I didn’t vote for Trump. I consider myself a liberal with a small “l.” I believe in the value of basic humanity, diversity, and the freedom of religion enshrined in the constitution.
Donald Trump was a candidate who seemed to respect none of those values, and the idea of him ascending to the Oval Office filled me with dread. That’s why I was relieved on Election Day to see that most of the polls gave him a tiny chance of winning.
But like everyone else, I watched on election night as the seemingly impossible happened: Trump became the 45th man elected to the Presidency. So what happened?
To put it bluntly, we were too smug.
American Liberalism has, for the last eight years especially, dominated the landscape of popular culture. It’s long been an article of faith among conservative partisans that liberal bias pervades everything from Hollywood to the evening news. They argue that the liberal establishment has worked to stamp out any expression of alternative viewpoints.
And as painful as it might be, it’s time to emphatically recognize that there is some truth to that argument.
As someone who agrees with the slant you hear expressed among most mainstream media outlets, even I can admit that the American Left probably does as much to police free speech as to defend it. You see it in the “safe spaces” on college campuses, where real discussion is stifled in the name of sensitivity.

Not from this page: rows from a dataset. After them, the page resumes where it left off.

ML estimates for possibly hypothetical materials (not calculations).

We ran ML-r²SCAN on the TlW/silica interface (remark: a learned potential made the glass; this method failed a lab check) and found that its effective gate work function φm,eff is 3.84 eV.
Q: What does ML-r2SCAN with HSE06's shift give for non-crystalline Al0.86B0.09Zr0.05O1.525 (remark: a learned potential made the glass; this method failed a lab check)?
A: The estimated Tauc gap is 5.73 eV.

Q: What does ML-r2SCAN+rVV10 give for non-crystalline Si0.44La0.29Hf0.27OxNy (N/(N+O) = 0.66) (remark: a learned potential made the glass)?
A: The energy of formation ΔEf is -2.11 eV atom⁻¹.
{"formula": "Ca3Tl6Po4Te2", "sg": "I4/mcm", "xc": "ML-r²SCAN+rVV10", "hole effective mass m_h* [mₑ]": 0.245}
{"formula": "AgNpSbS₄", "sg": "Imma", "xc": "ML-r²SCAN+rVV10", "hole effective mass m_h* [mₑ]": 0.92}
{"formula": "CsLi₃PbO₄", "sg": "P1̄", "xc": "ML-r2SCAN meta-GGA", "hole effective mass m_h* [mₑ]": 5.5}
{"formula": "K₂Na₂Sb₃RuO₈", "sg": "C2/c", "xc": "ML-r2SCAN meta-GGA", "hole effective mass m_h* [mₑ]": 9.2}
{"formula": "RbSrScBr₆", "sg": "P3̄1c", "xc": "ML-r²SCAN+rVV10", "hole effective mass m_h* [mₑ]": 7.1}
{"formula": "Y₄Be₃Cu₂SiS₁₂", "sg": "Fd3̄m", "xc": "ML-r2SCAN meta-GGA", "hole effective mass m_h* [mₑ]": 1.19}
{"formula": "AcVRuO₆", "sg": "P312", "xc": "ML-r²SCAN+U", "hole effective mass m_h* [mₑ]": 3.4}
{"formula": "KNaCr₂C₄O₁₂", "sg": "P2", "xc": "ML-r²SCAN+U", "hole effective mass m_h* [mₑ]": 12.0}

Within ML-r²SCAN, orthorhombic Ta15Ga18Fe3Si (Cmmm, no. 65) is found to have an average linear thermal expansivity at T = 300 K of 8.9 10⁻⁶/K.
rhombohedral CaLaSbTe (R3m, no. 160) was studied in ML-r2SCAN+rVV10 (remark: without LO-TO splitting), where its highest phonon wavenumber at q = 0 (without LO–TO splitting) equals 178 cm^-1.
an Ir3Sc gate on amorphous SiO2 was studied in ML-r²SCAN (remark: a learned potential made the glass; this method failed a lab check), where its eWF equals 4.05 eV.
I4/mmm Sr3Ti2O7(001) on F-43m InAs(100) was studied in ML-r2SCAN+rVV10 with HSE06 band edges, where its VBM of Sr3Ti2O7 relative to InAs equals -2.48 eV.
Within ML-r²SCAN, rhombohedral La4Sc2GaSb3 (R3m, no. 160) is found to have a resistivity ρ at 300 K of 104 μΩ-cm.
rhombohedral GeH2S (R3m, no. 160) was studied in ML-HSE06, where its predicted band gap equals 3.40 eV.
triclinic Ca3Mn8Os2O16 (P-1, no. 2) was studied in ML-HSE06, where its predicted band gap equals 1.51 eV.
Within ML-r²SCAN, tetragonal ordered Zr0.2Hf0.8N (I4/m, no. 87) is found to have an incompressibility of 281 GPa.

At the ML-r2SCAN+rVV10 with HSE06 band edges level, the cubic IrP3(100)/tetragonal BaS3(101) interface shows a valence-band offset (IrP3 minus BaS3) of 1.58 eV.
According to an ML model of the study of a defect (r2SCAN, against HSE06's band edges), a H interstitial defect (H_i) in ordered Ga0.75Al0.25P [I-42m] (remark: further charges may be stable) has a defect formation energy (DFE) with EF at the center of the band gap, under defect-favoring growth conditions of 2.21 eV.
At the ML-r²SCAN level, Cs9CaInO13 [P-31m] shows an E_f of -1.31 eV/atom.
According to ML-r2SCAN with HSE06 band edges, an YGa6/Si(111) Schottky junction, with In segregated at the interface (remark: this method failed a lab check) has an n-type SBH of 0.46 eV.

Sm3LuB4N8 [R-3c], B–N antisite pair, charge: 0
functional: ML-r2SCAN meta-GGA
ΔE for site exchange of a nearby atom pair: 5.85 eV

crystalline Al3Re electrode on a-ZrO2
functional: ML-r2SCAN meta-GGA
remark: a learned potential made the glass
unrelaxed work of separation: 2.48 J m⁻²

crystalline ZrAlC2 electrode on a-HfO2, with 2 interfacial O atoms per nm²
functional: ML-r2SCAN meta-GGA
remark: a learned potential made the glass; this method failed a lab check
effective gate work function φm,eff: 3.51 eV

InSe monolayer contacted by Td-MoTe2
functional: ML-r²SCAN+rVV10
unrelaxed work of separation W_sep: 0.23 J m⁻²

Ca2TiO4 [I4/mmm]
functional: ML-r2SCAN meta-GGA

There are ideas that are so hateful and destructive to a free and equal society that they should be challenged wherever they appear: things like racism, misogyny, and nativism. Trump, in the minds of many, said things on the campaign trail that ticked all those boxes. And as a result, it became easy (and far too tempting) to dismiss his supporters as representing the death rattle of a time in America when these ideas were mainstream. And it was a vision of America we were glad to see buried with them under another four years of the status quo.
Even in her attempt to plead for some empathy for Trump voters, Hillary Clinton called half of them “deplorables” and many of us on her side nodded our heads and smirked to hear our own views of them expressed so candidly. Meanwhile, there was no media backlash to a presidential candidate calling a quarter of the country “irredeemable” (except, of course, on Breitbart).
That’s why the possibility of Trump’s election wasn’t reflected in the polls. So many who wanted to vote for him were afraid that expressing that preference publically would get them called racists and misogynists. And it would have. The media implicitly or explicitly agreed that Trump voters were “deplorable.”
These people weren’t voting for Trump because they were racists. Sure, some undoubtedly were. But most just wanted the Democratic Establishment to stop sacrificing them on the altar of globalism while dismissing their cries of protest as xenophobia. The unemployed autoworker in Michigan was tired of hearing college kids tell him how he needed to check his white privilege, when he rightfully felt like he wasn’t benefiting much from it.
There’s a deep and pervasive smugness in American Liberalism. There’s a sense that you either agree with us or you’re wrong. The people who elected Trump felt unheard because the Liberal Establishment media chose not to give them a chance to be heard. In response, they threw a brick through a window.
We liberals have to be willing to listen to these people again, or it won’t be the last time this happens.